• _How to complete this task_: Word for word, restate every entry that follows.

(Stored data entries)
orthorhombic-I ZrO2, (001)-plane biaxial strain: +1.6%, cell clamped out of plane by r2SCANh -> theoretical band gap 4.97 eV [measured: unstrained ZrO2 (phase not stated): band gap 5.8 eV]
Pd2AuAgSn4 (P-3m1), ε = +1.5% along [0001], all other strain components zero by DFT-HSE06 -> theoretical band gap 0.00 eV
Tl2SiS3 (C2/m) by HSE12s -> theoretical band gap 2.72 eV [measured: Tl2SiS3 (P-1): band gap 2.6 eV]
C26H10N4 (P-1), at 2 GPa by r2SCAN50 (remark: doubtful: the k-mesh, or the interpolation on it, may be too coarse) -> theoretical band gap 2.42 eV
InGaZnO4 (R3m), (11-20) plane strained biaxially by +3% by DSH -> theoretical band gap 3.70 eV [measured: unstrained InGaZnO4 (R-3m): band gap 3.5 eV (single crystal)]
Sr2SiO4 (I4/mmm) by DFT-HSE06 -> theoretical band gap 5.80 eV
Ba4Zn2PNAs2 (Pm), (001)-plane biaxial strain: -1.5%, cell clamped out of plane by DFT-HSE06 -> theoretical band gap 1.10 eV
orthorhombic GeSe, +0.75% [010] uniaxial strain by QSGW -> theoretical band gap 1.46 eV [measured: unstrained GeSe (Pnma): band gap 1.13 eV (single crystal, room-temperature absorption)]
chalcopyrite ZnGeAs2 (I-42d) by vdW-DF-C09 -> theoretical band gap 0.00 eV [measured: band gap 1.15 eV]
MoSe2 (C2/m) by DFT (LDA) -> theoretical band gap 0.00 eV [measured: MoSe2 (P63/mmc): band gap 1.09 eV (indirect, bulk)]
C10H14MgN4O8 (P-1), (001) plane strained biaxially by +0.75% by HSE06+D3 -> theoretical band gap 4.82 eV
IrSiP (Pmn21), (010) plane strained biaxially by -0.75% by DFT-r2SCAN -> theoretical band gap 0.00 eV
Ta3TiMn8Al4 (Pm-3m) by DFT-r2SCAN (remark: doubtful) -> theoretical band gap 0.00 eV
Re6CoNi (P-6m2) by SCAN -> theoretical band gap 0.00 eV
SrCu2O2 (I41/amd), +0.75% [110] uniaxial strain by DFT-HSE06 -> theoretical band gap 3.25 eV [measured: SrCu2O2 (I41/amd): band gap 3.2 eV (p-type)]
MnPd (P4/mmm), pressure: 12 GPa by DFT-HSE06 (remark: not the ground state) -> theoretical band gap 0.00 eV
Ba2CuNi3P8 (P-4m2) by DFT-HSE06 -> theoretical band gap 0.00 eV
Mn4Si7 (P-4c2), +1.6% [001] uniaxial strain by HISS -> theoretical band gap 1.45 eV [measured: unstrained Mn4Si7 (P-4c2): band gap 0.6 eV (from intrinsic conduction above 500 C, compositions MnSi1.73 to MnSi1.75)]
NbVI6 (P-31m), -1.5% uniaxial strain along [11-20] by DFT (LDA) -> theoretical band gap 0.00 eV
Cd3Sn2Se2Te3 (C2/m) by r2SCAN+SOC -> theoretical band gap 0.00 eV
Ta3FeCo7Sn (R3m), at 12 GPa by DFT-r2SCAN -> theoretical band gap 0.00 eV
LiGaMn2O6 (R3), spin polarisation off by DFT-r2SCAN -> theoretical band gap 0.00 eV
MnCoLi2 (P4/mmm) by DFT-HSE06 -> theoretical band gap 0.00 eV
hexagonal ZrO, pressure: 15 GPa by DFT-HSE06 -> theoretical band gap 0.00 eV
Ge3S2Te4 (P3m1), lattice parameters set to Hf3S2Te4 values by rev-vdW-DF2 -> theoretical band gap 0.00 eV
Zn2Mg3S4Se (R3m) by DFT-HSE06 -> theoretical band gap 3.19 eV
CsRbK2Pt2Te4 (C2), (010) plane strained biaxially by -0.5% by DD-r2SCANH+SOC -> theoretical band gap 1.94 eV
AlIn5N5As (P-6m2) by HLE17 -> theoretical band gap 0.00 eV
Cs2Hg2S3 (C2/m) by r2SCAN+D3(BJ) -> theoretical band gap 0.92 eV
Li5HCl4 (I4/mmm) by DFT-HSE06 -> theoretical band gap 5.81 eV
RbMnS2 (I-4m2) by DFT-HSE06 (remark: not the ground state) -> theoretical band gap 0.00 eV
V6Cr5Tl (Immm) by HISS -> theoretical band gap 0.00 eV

• _Output of the exercise_:
orthorhombic-I ZrO2, (001)-plane biaxial strain: +1.6%, cell clamped out of plane by r2SCANh -> theoretical band gap 4.97 eV [measured: unstrained ZrO2 (phase not stated): band gap 5.8 eV]
Pd2AuAgSn4 (P-3m1), ε = +1.5% along [0001], all other strain components zero by DFT-HSE06 -> theoretical band gap 0.00 eV
Tl2SiS3 (C2/m) by HSE12s -> theoretical band gap 2.72 eV [measured: Tl2SiS3 (P-1): band gap 2.6 eV]
C26H10N4 (P-1), at 2 GPa by r2SCAN50 (remark: doubtful: the k-mesh, or the interpolation on it, may be too coarse) -> theoretical band gap 2.42 eV
InGaZnO4 (R3m), (11-20) plane strained biaxially by +3% by DSH -> theoretical band gap 3.70 eV [measured: unstrained InGaZnO4 (R-3m): band gap 3.5 eV (single crystal)]
Sr2SiO4 (I4/mmm) by DFT-HSE06 -> theoretical band gap 5.80 eV
Ba4Zn2PNAs2 (Pm), (001)-plane biaxial strain: -1.5%, cell clamped out of plane by DFT-HSE06 -> theoretical band gap 1.10 eV
orthorhombic GeSe, +0.75% [010] uniaxial strain by QSGW -> theoretical band gap 1.46 eV [measured: unstrained GeSe (Pnma): band gap 1.13 eV (single crystal, room-temperature absorption)]
chalcopyrite ZnGeAs2 (I-42d) by vdW-DF-C09 -> theoretical band gap 0.00 eV [measured: band gap 1.15 eV]
MoSe2 (C2/m) by DFT (LDA) -> theoretical band gap 0.00 eV [measured: MoSe2 (P63/mmc): band gap 1.09 eV (indirect, bulk)]
C10H14MgN4O8 (P-1), (001) plane strained biaxially by +0.75% by HSE06+D3 -> theoretical band gap 4.82 eV
IrSiP (Pmn21), (010) plane strained biaxially by -0.75% by DFT-r2SCAN -> theoretical band gap 0.00 eV
Ta3TiMn8Al4 (Pm-3m) by DFT-r2SCAN (remark: doubtful) -> theoretical band gap 0.00 eV
Re6CoNi (P-6m2) by SCAN -> theoretical band gap 0.00 eV
SrCu2O2 (I41/amd), +0.75% [110] uniaxial strain by DFT-HSE06 -> theoretical band gap 3.25 eV [measured: SrCu2O2 (I41/amd): band gap 3.2 eV (p-type)]
MnPd (P4/mmm), pressure: 12 GPa by DFT-HSE06 (remark: not the ground state) -> theoretical band gap 0.00 eV
Ba2CuNi3P8 (P-4m2) by DFT-HSE06 -> theoretical band gap 0.00 eV
Mn4Si7 (P-4c2), +1.6% [001] uniaxial strain by HISS -> theoretical band gap 1.45 eV [measured: unstrained Mn4Si7 (P-4c2): band gap 0.6 eV (from intrinsic conduction above 500 C, compositions MnSi1.73 to MnSi1.75)]
NbVI6 (P-31m), -1.5% uniaxial strain along [11-20] by DFT (LDA) -> theoretical band gap 0.00 eV
Cd3Sn2Se2Te3 (C2/m) by r2SCAN+SOC -> theoretical band gap 0.00 eV
Ta3FeCo7Sn (R3m), at 12 GPa by DFT-r2SCAN -> theoretical band gap 0.00 eV
LiGaMn2O6 (R3), spin polarisation off by DFT-r2SCAN -> theoretical band gap 0.00 eV
MnCoLi2 (P4/mmm) by DFT-HSE06 -> theoretical band gap 0.00 eV
hexagonal ZrO, pressure: 15 GPa by DFT-HSE06 -> theoretical band gap 0.00 eV
Ge3S2Te4 (P3m1), lattice parameters set to Hf3S2Te4 values by rev-vdW-DF2 -> theoretical band gap 0.00 eV
Zn2Mg3S4Se (R3m) by DFT-HSE06 -> theoretical band gap 3.19 eV
CsRbK2Pt2Te4 (C2), (010) plane strained biaxially by -0.5% by DD-r2SCANH+SOC -> theoretical band gap 1.94 eV
AlIn5N5As (P-6m2) by HLE17 -> theoretical band gap 0.00 eV
Cs2Hg2S3 (C2/m) by r2SCAN+D3(BJ) -> theoretical band gap 0.92 eV
Li5HCl4 (I4/mmm) by DFT-HSE06 -> theoretical band gap 5.81 eV
RbMnS2 (I-4m2) by DFT-HSE06 (remark: not the ground state) -> theoretical band gap 0.00 eV
V6Cr5Tl (Immm) by HISS -> theoretical band gap 0.00 eV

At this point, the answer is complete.